EXERCISE GOAL |
Use the selected excerpt on Gaussian points, losses and training to answer these short questions.
(a) Which algorithm inspired the guidance loss?
(b) What does the distortion loss promote within the volume?
(c) How many iterations does training run for?

SELECTED EXCERPT |
::::

The standard deviation is positively correlated with the grid resolution and decays from \(50\times\) of the grid cell size to \(5\times\) during training to ensure smooth early convergence. The core mechanism is to reuse the hash table as an indexing structure, avoiding extra nearest neighbor searches.

  1. Guidance Loss: Inspired by the EM algorithm, a guidance loss based on KL divergence is designed to move Gaussian points toward the surface. For a sampled point \(\mathbf{x}\) along a ray, the nearest Gaussian is found (E-step), and then the KL divergence between the PDF of this Gaussian and the NeRF integration weight \(W(\mathbf{x}) = T(\mathbf{x}) \cdot \tau(\mathbf{x})\) is minimized (M-step):
\[\mathcal{L}_{\text{guide}}^l(\mathbf{x}) = W(\mathbf{x}) \cdot \min_{k,v}\left(-\log(\alpha_{v,l}) + \frac{\|\mathbf{x} - \boldsymbol{\mu}_{k,v,l}\|_2^2}{2\sigma_{k,v,l}^2}\right)\]

Intuitive explanation: If \(W(\mathbf{x}) \approx 1\) (i.e., the point is on the surface), the mean of one Gaussian should be close to \(\mathbf{x}\). Essentially, it acts as a one-way Chamfer distance between surface points and Gaussian points.

Loss & Training

The total loss is a weighted sum of three terms:

\[\mathcal{L} = \mathcal{L}_{\text{recon}} + \lambda_{\text{dist}} \mathcal{L}_{\text{dist}} + \lambda_{\text{guide}} \mathcal{L}_{\text{guide}}\]
  • \(\mathcal{L}_{\text{recon}}\): Pixel reconstruction loss (Huber Loss + Volume rendering)
  • \(\mathcal{L}_{\text{dist}}\): Distortion loss, promoting clear surfaces within the volume
  • \(\mathcal{L}_{\text{guide}}\): Guidance loss, with \(\lambda_{\text{guide}} = 0.1\) and a warm-up schedule

Training uses Adam with lr=\(10^{-2}\) for parameters, lr=\(10^{-3}\) for Gaussian positions, for 20K iterations. The standard deviation of the Gaussians decays exponentially during training.

Key Experimental Results

Main Results - NeRF Synthetic Dataset (Novel View Synthesis)

::::

LISTED ENTRIES |

O 2.022 3.06 0.336
O 2.075 6.059 0.319
O -4.236 7.599 0.28
O 8.153 7.606 0.342
O 2.077 9.142 0.309
O 8.141 10.617 0.335
O 2.039 12.149 0.358
Ga 3.941 6.106 1.032
Ga 3.938 9.126 1.044
Ga -2.2 10.713 1.024
Ga 3.911 15.183 1.034
Ga 3.911 12.154 1.059
Y -2.177 7.596 1.208
O 5.848 9.111 1.323
O -0.276 4.572 1.401
O 5.838 6.098 1.388
O -0.035 7.602 1.402
O -0.279 10.632 1.382
O 5.816 12.152 1.38
Ga 0.832 6.032 1.687
Ga 6.855 7.604 1.68
Ga 0.829 9.174 1.679
Ga 6.823 10.641 1.658
Ga 0.7 12.169 1.655
O 3.553 4.617 2.193
O 3.536 7.616 2.199
O 3.541 10.63 2.208
O 3.536 13.674 2.198
O -2.661 9.384 2.331
O 1.17 12.156 3.423
O 1.203 15.202 3.441
O 1.213 9.142 3.464
Ga 4.029 7.601 3.971
Ga 4.03 10.637 3.978
Ga -2.106 12.172 3.963
O 5.032 9.121 4.222
O -1.102 13.682 4.241
Ga 0.827 10.656 4.601
Ga 0.806 13.668 4.586
O 2.707 10.612 5.295

A periodic cell (Ga31O48Y, charge +2), relaxed in r2SCAN:
80
Lattice="7.5168 1.5199 -5.6385 -6.1282 7.5993 -0.0024 4.7396 7.5993 5.6432" pbc="T T T"
O 3.446 6.069 -5.272
Ga 5.404 5.867 -4.831
Ga 5.336 2.998 -4.627
O 7.233 3.069 -4.285
O 1.095 7.586 -4.308
Ga 8.23 4.577 -3.975
Ga 2.061 6.06 -4.016
Ga 2.092 9.117 -4.031
O 4.989 1.51 -3.461
O 4.957 4.593 -3.504
O 4.672 8.357 -3.046
O 4.654 9.871 -3.047
O 2.532 3.074 -2.222
O 2.46 6.144 -2.223
O 2.175 9.098 -2.184
O 2.618 12.154 -2.215
O 8.862 7.538 -2.128
Ga 5.445 4.661 -1.754
Ga -0.686 5.998 -1.753
Ga -0.571 9.216 -1.757
O 6.45 6.172 -1.499
Ga 5.481 10.572 -1.469
O 6.395 12.12 -1.479
O 0.296 4.511 -1.371
Ga 5.486 7.695 -1.446
O 0.277 10.772 -1.33
O 6.548 9.134 -1.174
Ga 2.17 1.541 -1.1
Ga 2.184 4.598 -1.108
O 0.051 7.581 -1.107
Ga 2.186 10.656 -1.052
Ga 8.357 6.061 -1.01
Ga 2.111 7.609 -1.002
Ga 8.432 9.101 -1.039
O 4.099 4.714 -0.464
O -2.053 5.796 -0.464
O -2.018 9.406 -0.496
O 4.115 13.621 -0.352
O 4.047 7.643 -0.318
O 10.262 9.099 -0.333
O 4.058 10.609 -0.321
O -4.155 7.587 0.243
O 2.038 6.071 0.325
O 2.005 12.162 0.344
O 2.076 3.035 0.377
O 8.199 7.573 0.372
O 2.023 9.142 0.353
O 8.192 10.653 0.371
Y -1.88 7.612 0.692
Ga -2.128 10.875 0.77
Ga 3.928 6.153 1.032
Ga 3.916 12.144 1.023
Ga 3.951 15.175 1.015
Ga 3.908 9.125 1.078
O 5.839 6.097 1.318
O 5.832 12.126 1.325
O -0.305 4.614 1.408
O 5.821 9.093 1.432
O -0.351 10.572 1.411
Ga 6.841 10.618 1.647
Ga 0.658 12.143 1.641
O -0.061 7.586 1.721
Ga 6.877 7.592 1.684
Ga 0.872 6.031 1.759
Ga 0.844 9.164 1.757
O 3.567 4.56 2.116
O 3.499 7.606 2.214
O 3.513 10.649 2.189
O 3.575 13.664 2.164
O 1.106 12.119 3.414

N -3.189 7.365 17.029
N 0 7.365 17.029
N 3.189 7.365 17.029
Ga 0 0 17.669
Ga -4.784 2.762 17.669
Ga -1.595 2.762 17.669
Ga 1.595 2.762 17.669
Ga 4.784 2.762 17.669
Ga -6.378 5.524 17.669
Ga -3.189 5.524 17.669
Ga 0 5.524 17.669
Ga 3.189 5.524 17.669
Ga 6.378 5.524 17.669
Ga -1.595 8.286 17.669
Ga 1.595 8.286 17.669
N 0 0 19.626
N -4.784 2.762 19.626
N -1.595 2.762 19.626
N 1.595 2.762 19.626
N 4.784 2.762 19.626
N -6.378 5.524 19.626
N -3.189 5.524 19.626
N 0 5.524 19.626
N 3.189 5.524 19.626
N 6.378 5.524 19.626
N -1.595 8.286 19.626
N 1.595 8.286 19.626
Ga -3.189 1.841 20.266
Ga 0 1.841 20.266
Ga 3.189 1.841 20.266
Ga -7.973 4.603 20.266
Ga -4.784 4.603 20.266
Ga -1.595 4.603 20.266
Ga 1.595 4.603 20.266
Ga 4.784 4.603 20.266
Ga 7.973 4.603 20.266
Ga -3.189 7.365 20.266
Ga 0 7.365 20.266
Ga 3.189 7.365 20.266
N -3.189 1.841 22.223
N 0 1.841 22.223
N 3.189 1.841 22.223
N -7.973 4.603 22.223
N -4.784 4.603 22.223
N -1.595 4.603 22.223
N 1.595 4.603 22.223
N 4.784 4.603 22.223
N 7.973 4.603 22.223
N -3.189 7.365 22.223
N 0 7.365 22.223
N 3.189 7.365 22.223
Ga 0 0 22.863
Ga -4.784 2.762 22.863
Ga -1.595 2.762 22.863
Ga 1.595 2.762 22.863
Ga 4.784 2.762 22.863
Ga -6.378 5.524 22.863
Ga -3.189 5.524 22.863
Ga 0 5.524 22.863
Ga 3.189 5.524 22.863
Ga 6.378 5.524 22.863
Ga -1.595 8.286 22.863
Ga 1.595 8.286 22.863
N 0 0 24.82
N -4.784 2.762 24.82
N -1.595 2.762 24.82
N 1.595 2.762 24.82
N 4.784 2.762 24.82
N -6.378 5.524 24.82
N -3.189 5.524 24.82
N 0 5.524 24.82
N 3.189 5.524 24.82
N 6.378 5.524 24.82
N -1.595 8.286 24.82
N 1.595 8.286 24.82
Ga -1.58 4.615 25.416
Ga 1.585 4.613 25.449
Ga 3.179 7.369 25.447
Ga -0.005 1.855 25.494
Ga -7.976 4.608 25.452
Ga -4.785 4.591 25.476
Ga 4.782 4.597 25.461
Ga -6.377 7.362 25.493
Ga -3.191 7.353 25.484
Ga 0.011 7.375 25.46
Ga 6.374 7.363 25.46
Ga -1.587 10.118 25.465
N -1.522 4.653 27.328
N -4.782 4.524 27.446
N 1.572 4.645 27.386
N 4.769 4.579 27.424
N -7.992 4.662 27.372
N 6.377 7.337 27.419
N 0.044 7.425 27.381
N 3.148 7.358 27.379
N -1.581 10.092 27.41
N -0.035 1.915 27.509
N -3.201 7.282 27.461
N -6.381 7.356 27.471
Ga -0.011 0.021 28.044
Ga -1.679 2.859 28.012
Ga -3.157 5.385 28.02
Ga 3.169 5.523 27.955
Ga 6.39 5.481 28.012
Ga 1.61 2.823 28.074
Ga -6.381 5.493 28.062
Ga 0.013 5.609 28.052
Ga -1.586 8.241 28.052
Ga 4.754 8.179 28.096
Ga -4.765 8.254 28.101
Ga 1.604 8.363 28.055
O -2.73 3.844 29.431
O 1.886 3.314 29.822
O -6.29 5.112 29.839
O 6.537 5.34 29.788
O 4.476 7.427 29.799
O -1.53 7.885 29.832
O 0.092 0.158 29.861
O -0.093 5.911 29.867
O -4.688 8.255 29.918
O 1.845 8.648 29.864
O 3.117 5.414 29.967
B -6.968 4.119 30.436
B -0.65 7.032 30.423
B 3.857 6.52 30.534
B 2.541 4.185 30.556
B -2.979 4.127 30.745
B -0.747 0.456 30.823
O -3.462 5.412 30.936
B 6.609 5.032 31.091
B -4.166 8.391 31.127
O -1.108 1.707 31.246
O 8.061 4.915 31.52
O 5.82 4.059 31.719
O -0.342 7.366 31.734
O -2.81 3.29 31.797
O 2.771 3.997 31.902
O -6.879 4.057 31.857
O 6.293 6.462 31.914
O 3.912 6.552 31.924
B -2.258 2.022 31.959
B -3.938 6.022 32.065
O -4.168 7.364 32.078
B 1.506 9.174 32.412
O 0.481 10.039 32.488
O 1.634 1.84 32.606
B 5.078 6.713 32.562
B 2.488 2.925 32.68
B 0.523 7.037 32.719
B -0.879 9.816 32.672
O 1.492 7.954 33.066
O -4.142 5.342 33.249
O 0.485 5.857 33.387
B -0.675 5.162 33.594
O -1.982 1.934 33.694
O -0.546 3.804 33.661
O -1.851 5.803 33.726
O -1.474 9.378 33.733
B 2.281 1.457 33.827
O 3.151 2.641 33.893
O 5.21 7.056 33.876
B -3.113 5.414 34.253
B -1.08 2.797 34.354
B 6.513 6.727 34.413
Ba 5.691 3.362 34.626
Ba -5.939 3.77 34.634
O -7.404 5.97 34.635
O -3.114 4.204 35.176
O 6.719 5.823 35.288
O -3.479 6.326 35.437
O -0.662 2.457 35.612
O 1.279 3.792 35.853
Ba -0.3 10.658 35.88
B 2.515 4.087 36.083
O 1.572 8.577 36.089
O 3.701 4.372 36.233
B -3.265 5.175 36.17
B 0.248 3.07 36.477
B 0.874 7.648 36.601
O 0.117 6.791 37.103
O -3.284 5.078 37.499
O 0.235 2.93 37.786
O -1.124 0.977 38.016
O -1.08 9.665 38.219
O -2.067 3.184 38.289
B -0.911 2.317 38.535
B -2.661 4.342 38.522
B 8.355 5.342 38.788
Ba -0.824 7.34 39.56
O -2.7 5.064 39.714
O -0.537 2.26 39.96
O -5.064 4.994 40.042
B -3.906 5.65 40.134
O 1.401 5.758 40.068
O 2.33 7.98 40.127
O 8.194 5.534 40.166
B 2.223 6.654 40.598
B -0.97 1.194 40.715
O -3.814 6.937 40.667
O -7.368 4.789 40.816
O -6.209 6.943 40.942
B 1.84 9.025 40.887
B -6.1 5.427 41.028
B -4.99 7.51 41.175
Ba 1.509 3.536 41.43
O 0.646 8.651 41.577
O 2.947 6.299 41.76
O 4.683 3.179 41.856
O -0.926 1.338 42.074
O -0.485 6.695 42.303
O -5.51 5.213 42.355
O 3.7 8.439 42.423
B 0.348 7.786 42.591
B 3.55 7.114 42.717
B -5.112 4.007 42.79
B 7.722 6.532 43.044
O -2.964 1.807 43.146
B 4.416 3.476 43.188
B -1.136 6.169 43.437
O -3.959 3.932 43.532
O 3.156 3.245 43.678
B -3.065 2.974 43.846
O 0.811 7.834 43.849
O 5.425 4.069 43.885
O -0.73 4.958 43.95
O 7.933 5.49 43.874
O 3.852 6.559 43.891
O -2.111 6.918 43.97
O 2.02 1.283 44.18
O 1.555 10.038 44.255
B 2.471 2.489 44.674
B 1.368 8.769 44.723
O -2.107 3.195 44.83
B -7.355 5.592 44.81
B -1.177 4.182 45.029
B 5.606 4.017 45.234
B 7.808 5.411 45.23
B 4.024 6.746 45.257
B -2.241 6.947 45.368
O 2.136 3.005 45.848
O 6.536 5.007 45.802
O 4.699 7.823 45.765
O -6.518 5.504 45.861
O 1.676 8.289 45.927
O 5.079 3.052 45.97
O 3.577 5.684 45.971
O -2.762 5.842 45.961
O 8.812 5.78 46.02
O -1.681 8.036 45.95
O -0.526 4.131 46.237
Ga 1.675 2.774 47.598
Ga 4.765 8.237 47.561
Ga -6.406 5.512 47.655

Relaxed structures: I41/a CaZnF4(112) on C2/c SrSiO3(10-1)

2 cells of CaZnF4(112) on 1 of SrSiO3(10-1), with [1-10] along [010]; the film is strained by −0.8% and −3.9% in the plane and +3.1% along its normal. The learned potential PET-MAD placed the film on the substrate, for up to three pairs of terminations. DFT then relaxed up to 6 Å on each side of the interface, with the rest of the substrate held and the rest of the film rigid, and the same atoms of each slab alone.

The interface (24 Ca, 96 F, 72 O, 24 Si, 24 Sr and 24 Zn atoms), relaxed in r2SCAN+rVV10:
264
Lattice="7.1194 0 0 0 13.0894 0 0 0 51.2" pbc="T T F"
O 2.652 4.014 6.755
O 0.899 10.55 6.753
Sr 1.597 2.084 7.744
Sr 1.968 8.631 7.744
Si 3.199 4.836 7.97
Si 0.361 11.38 7.969
O 4.858 4.779 8.193
O 5.822 11.328 8.197
O 2.848 6.376 8.303
O 0.72 12.918 8.298
O 6.605 2.725 8.436
O 4.081 9.27 8.43
Si 5.866 3.917 9.178
Si 4.815 10.461 9.177
Sr 5.453 0.608 9.317
O 2.6 3.989 9.329
Sr 5.224 7.15 9.315
O 0.963 10.532 9.326
O 2.925 1.468 9.927
O 0.639 8.012 9.924
O 6.627 5.027 10.046
O 4.05 11.567 10.047
O 4.903 3.101 10.286
O 5.778 9.644 10.284
Si 3.258 2.953 10.44
Si 0.304 9.496 10.438
Sr 1.66 5.887 10.746
Sr 1.899 12.432 10.746
O 6.477 0.153 11.405
O 4.201 6.697 11.405
O 2.894 3.55 11.869
O 0.666 10.095 11.867
Sr 5.401 4.478 12.455
Sr 5.278 11.023 12.455
Si 6.816 0.875 12.781
Si 3.863 7.42 12.781
O 1.352 0.754 12.965
O 2.208 7.298 12.965
O 0.46 5.364 13.121
O 3.1 11.909 13.121
O 6.443 2.378 13.159
O 4.236 8.922 13.159
Sr 1.78 3.199 14
Si 1.192 6.471 14
O 4.501 6.471 14
Sr 1.78 9.743 14
Si 2.368 13.016 14
O 6.178 13.016 14
O 4.236 4.02 14.84
O 6.443 10.565 14.84
O 3.1 1.034 14.878
O 0.46 7.578 14.878
O 2.208 5.644 15.034
O 1.352 12.189 15.034
Si 3.863 5.522 15.219
Si 6.816 12.067 15.219
Sr 5.278 1.92 15.544
Sr 5.401 8.464 15.544
O 0.657 2.791 16.159
O 2.903 9.335 16.159
O 4.216 6.254 16.592
O 6.463 12.799 16.592
Sr 1.841 0.581 17.206
Sr 1.718 7.125 17.206
Si 0.303 3.523 17.532
Si 3.256 10.068 17.532
O 5.767 3.401 17.716
O 4.912 9.946 17.716
O 4.02 1.466 17.872
O 0.676 5.025 17.91
O 6.659 8.011 17.872
O 2.884 11.57 17.91
O 0.942 2.574 18.751
Si 4.751 2.574 18.751
Sr 5.34 5.846 18.751
O 2.618 9.118 18.751
Si 5.928 9.118 18.751
Sr 5.34 12.391 18.751
O 0.676 0.122 19.591
O 4.02 3.681 19.629
O 2.884 6.667 19.591
O 6.659 10.226 19.629
O 5.767 1.747 19.785
O 4.912 8.291 19.785
Si 0.303 1.625 19.97
Si 3.256 8.169 19.97
Sr 1.832 4.553 20.296
Sr 1.725 11.109 20.294
O 6.401 5.495 20.899
O 4.261 11.956 20.906
O 0.662 2.362 21.334
O 2.908 8.902 21.345
Sr 5.259 3.25 21.944
Sr 5.432 9.791 21.956
Si 6.808 6.189 22.271
Si 3.877 12.698 22.264
O 1.326 5.997 22.408
O 2.235 12.547 22.432
O 4.25 1.115 22.625
O 3.012 4.013 22.698
O 6.498 7.696 22.716
O 0.534 10.575 22.665
Sr 1.779 1.895 23.51
O 6.176 5.234 23.476
Si 2.382 5.256 23.478
Sr 1.849 8.465 23.48
Si 1.177 11.787 23.49
O 4.487 11.75 23.5
O 3.272 6.459 23.966
O 0.32 12.966 24.075
O 6.607 2.805 24.244
O 4.104 9.356 24.433
Si 6.843 4.314 24.687
O 1.372 4.645 24.693
Si 3.799 10.891 24.744
O 2.151 11.092 24.663
Sr 5.432 0.744 24.922
Sr 5.268 7.219 24.982
F 3.102 1.302 25.562
O 6.248 4.942 26.023
O 4.261 11.648 26.082
F 0.522 7.234 26.211
F 3.511 6.501 26.656
F 5.489 2.247 26.94
F 5.584 8.911 26.886
F 6.994 12.972 26.937
F 1.354 2.867 27.15
Ca 1.567 5.246 27.209
F 1.704 9.431 27.178
Zn 5.263 5.057 27.645
Ca 1.877 11.594 27.621
Zn 5.338 11.573 27.644
Ca 3.405 1.954 27.676
Zn 0.005 1.655 27.773
F 3.598 4.16 27.82
Zn 0.123 8.369 27.771
Ca 3.602 8.348 27.861
F 3.831 10.524 28.437
F 6.923 10.881 28.448
F 4.659 0.147 28.52
F 6.92 4.636 28.586
F 5.204 6.812 28.556
F 1.78 0.576 28.656
F 1.708 7.134 28.691
F 6.717 1.96 29.623
F 6.791 8.535 29.648
F 1.987 4.624 29.949
F 3.541 2.126 29.98
F 1.946 11.155 29.973
F 3.539 8.527 30.109
F 5.005 4.84 30.43
F 5.046 11.429 30.614
Zn 1.716 0.744 30.66
Zn 1.74 7.224 30.682
Ca 5.195 0.613 30.796
Ca 7.077 3.966 30.764
Ca 5.276 7.117 30.841
Ca 7.063 10.485 30.818
Zn 3.433 3.853 30.904
Zn 3.474 10.358 30.865
F 0.149 12.794 31.015
F 0.178 6.221 31.154
F 3.175 0.003 31.64
F 1.423 2.394 31.627
F 1.428 8.908 31.645
F 3.215 6.465 31.654
F 5.41 2.613 31.935
F 5.41 9.158 31.935
F 3.2 4.015 32.796
F 3.2 10.56 32.796
F 5.436 0.083 33.088
F 0.074 4.223 33.108
F 5.436 6.628 33.088
F 0.074 10.768 33.108
F 1.373 0.409 33.634
F 1.373 6.954 33.634
Zn 5.22 2.793 33.85
Zn 5.22 9.338 33.85
Ca 3.413 6.012 33.939
Ca 3.413 12.557 33.939
Ca 1.629 2.681 33.955
Zn 6.939 5.9 34.043
Ca 1.629 9.226 33.955
Zn 6.939 12.445 34.043
F 3.668 1.738 34.258
F 3.668 8.283 34.258
F 6.725 2.068 34.805
F 4.977 4.475 34.782
F 6.725 8.613 34.805
F 4.977 11.02 34.782
F 1.85 4.676 35.097
F 1.85 11.221 35.097
F 6.759 6.078 35.958
F 6.759 12.623 35.958
F 1.877 2.146 36.25
F 1.877 8.691 36.25
F 3.634 6.286 36.271
F 3.634 12.831 36.271
F 4.933 2.473 36.796
F 4.933 9.017 36.796
Zn 1.66 4.856 37.012
Zn 1.66 11.401 37.012
Ca 6.973 1.53 37.101
Ca 5.188 4.744 37.117
Ca 6.973 8.075 37.101
Ca 5.188 11.289 37.117
Zn 3.379 1.418 37.205
Zn 3.379 7.963 37.205
F 0.109 3.801 37.42
F 0.109 10.346 37.42
F 1.417 6.538 37.945
F 1.417 13.083 37.945
F 3.165 4.131 37.967
F 3.165 10.676 37.967
F 5.41 0.195 38.26
F 5.41 6.739 38.26
F 3.2 1.597 39.12
F 3.2 8.141 39.12
F 0.002 1.797 39.416
F 5.45 4.203 39.434
F 0.002 8.341 39.416
F 5.45 10.748 39.434
F 1.287 4.588 39.992
F 1.287 11.133 39.992
Zn 5.169 0.469 40.153
Ca 3.355 3.638 40.198
Zn 5.169 7.014 40.153
Ca 3.355 10.183 40.198
Ca 1.573 0.296 40.321
Ca 1.573 6.841 40.321
Zn 6.91 3.435 40.467
F 3.636 5.912 40.518
Zn 6.91 9.98 40.467
F 3.636 12.457 40.518
F 5.009 2.163 41.11
F 5.009 8.707 41.11
F 6.635 6.318 41.203
F 6.635 12.863 41.203
F 1.614 2.35 41.421
F 1.614 8.895 41.421
F 6.737 3.777 42.402
F 3.459 3.908 42.405
F 6.737 10.322 42.402
F 3.459 10.453 42.405
F 1.839 6.434 42.603
F 1.839 12.979 42.603
F 4.738 0.258 43.169
F 4.738 6.803 43.169
Ca 4.953 2.513 43.445
Zn 1.477 2.692 43.382
Ca 6.841 5.843 43.424
Ca 4.953 9.058 43.445
Zn 1.477 9.237 43.382
Ca 6.841 12.388 43.424
Zn 3.31 5.505 43.523
Zn 3.31 12.049 43.523
F 7.041 1.579 43.934
F 7.041 8.123 43.934
F 1.557 4.513 44.234
F 1.557 11.058 44.234
F 2.972 1.981 44.314
F 2.972 8.526 44.314
F 4.974 4.618 44.418
F 4.974 11.163 44.418

The strained slab of I41/a CaZnF4(112) alone (24 Ca, 96 F and 24 Zn atoms), relaxed in r2SCAN+rVV10:
144
Lattice="7.1194 0 0 0 13.0894 0 0 0 32" pbc="T T F"
F 3.641 6.139 7.134
F 3.641 12.684 7.134
F 5.642 2.24 7.236
F 5.642 8.785 7.236
F 7.052 6.247 7.303
F 7.052 12.791 7.303
F 1.564 2.63 7.606
F 1.565 9.175 7.606
Zn 5.295 5.242 8.026
Zn 5.295 11.786 8.026
Ca 3.653 1.697 8.091
Ca 1.766 4.91 8.109
Ca 3.653 8.242 8.091
Ca 1.766 11.455 8.109
Zn 0.011 1.518 8.165
Zn 0.011 8.062 8.165
F 3.865 3.947 8.365
F 3.865 10.492 8.365
F 6.773 4.316 8.927
F 6.773 10.861 8.927
F 5.163 0.309 9.124
F 1.864 0.432 9.126
F 5.163 6.854 9.124
F 1.865 6.976 9.126
F 6.992 1.869 10.118
F 6.992 8.413 10.119
F 1.973 4.444 10.329
F 1.973 10.989 10.329
F 3.593 2.047 10.415
F 3.593 8.592 10.415
F 4.97 4.84 10.997
F 4.97 11.385 10.997
Zn 1.688 0.774 11.07
Zn 1.688 7.318 11.07
Ca 7.034 3.916 11.218
Ca 7.034 10.461 11.218
Ca 5.243 0.572 11.335
Ca 5.243 7.117 11.335
Zn 3.437 3.74 11.377
Zn 3.437 10.284 11.377
F 0.191 6.169 11.534
F 0.191 12.714 11.534
F 3.15 0 12.09
F 1.489 2.415 12.118
F 3.15 6.545 12.09
F 1.489 8.96 12.118
F 5.406 2.612 12.408
F 5.406 9.157 12.408
F 3.196 4.014 13.268
F 3.196 10.559 13.268
F 5.432 0.082 13.56
F 0.07 4.222 13.581
F 5.432 6.627 13.56
F 0.07 10.767 13.581
F 1.369 0.409 14.106
F 1.369 6.953 14.106
Zn 5.216 2.793 14.322
Zn 5.216 9.337 14.322
Ca 1.625 2.68 14.428
Ca 3.409 6.011 14.412
Ca 1.625 9.225 14.428
Ca 3.409 12.556 14.412
Zn 6.935 5.899 14.515
Zn 6.935 12.444 14.515
F 3.664 1.738 14.73
F 3.664 8.282 14.73
F 6.721 2.067 15.278
F 4.973 4.474 15.255
F 6.721 8.612 15.278
F 4.973 11.019 15.255
F 1.846 4.676 15.57
F 1.846 11.22 15.57
F 6.755 6.077 16.43
F 6.755 12.622 16.43
F 1.873 2.145 16.723
F 3.629 6.285 16.743
F 1.873 8.69 16.723
F 3.629 12.83 16.743
F 4.929 2.472 17.268
F 4.929 9.016 17.268
Zn 1.656 4.856 17.485
Zn 1.656 11.4 17.485
Ca 6.969 1.53 17.574
Ca 5.184 4.744 17.59
Ca 6.969 8.074 17.574
Ca 5.184 11.288 17.59
Zn 3.375 1.418 17.678
Zn 3.375 7.962 17.678
F 0.105 3.801 17.893
F 0.105 10.345 17.893
F 3.161 4.131 18.44
F 1.413 6.537 18.417
F 3.161 10.675 18.44
F 1.413 13.082 18.417
F 5.406 0.194 18.732
F 5.406 6.739 18.732
F 3.196 1.596 19.593
F 3.196 8.14 19.593
F 7.117 1.796 19.888
F 5.446 4.202 19.907
F 7.117 8.341 19.888
F 5.446 10.747 19.907
F 1.283 4.587 20.465
F 1.283 11.132 20.465
Zn 5.165 0.469 20.625
Zn 5.165 7.013 20.625
Ca 3.351 3.637 20.67
Ca 3.351 10.182 20.67
Ca 1.569 0.295 20.794
Ca 1.569 6.84 20.794
Zn 6.906 3.435 20.94
Zn 6.906 9.979 20.94
F 3.632 5.911 20.99
F 3.632 12.456 20.99
F 5.005 2.162 21.582
F 5.005 8.707 21.582
F 6.631 6.317 21.675
F 6.631 12.862 21.675
F 1.61 2.349 21.893
F 1.61 8.894 21.893
F 6.733 3.776 22.874
F 3.455 3.907 22.877
F 6.733 10.321 22.874
F 3.455 10.452 22.877
F 1.835 6.434 23.076
F 1.835 12.978 23.076
F 4.734 0.257 23.642
F 4.734 6.802 23.642
Ca 4.949 2.512 23.918
Zn 1.473 2.691 23.854
Ca 6.837 5.843 23.896
Ca 4.949 9.057 23.918
Zn 1.473 9.236 23.854
Ca 6.837 12.387 23.896
Zn 3.306 5.504 23.995
Zn 3.306 12.049 23.995
F 7.037 1.578 24.407
F 7.037 8.123 24.407
F 1.553 4.513 24.707
F 1.553 11.057 24.707
F 2.968 1.98 24.787
F 2.968 8.525 24.787
F 4.97 4.617 24.891
F 4.97 11.162 24.891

::::

SOLUTION TO THE EXERCISE |
(a) The EM algorithm
(b) Clear surfaces
(c) 20K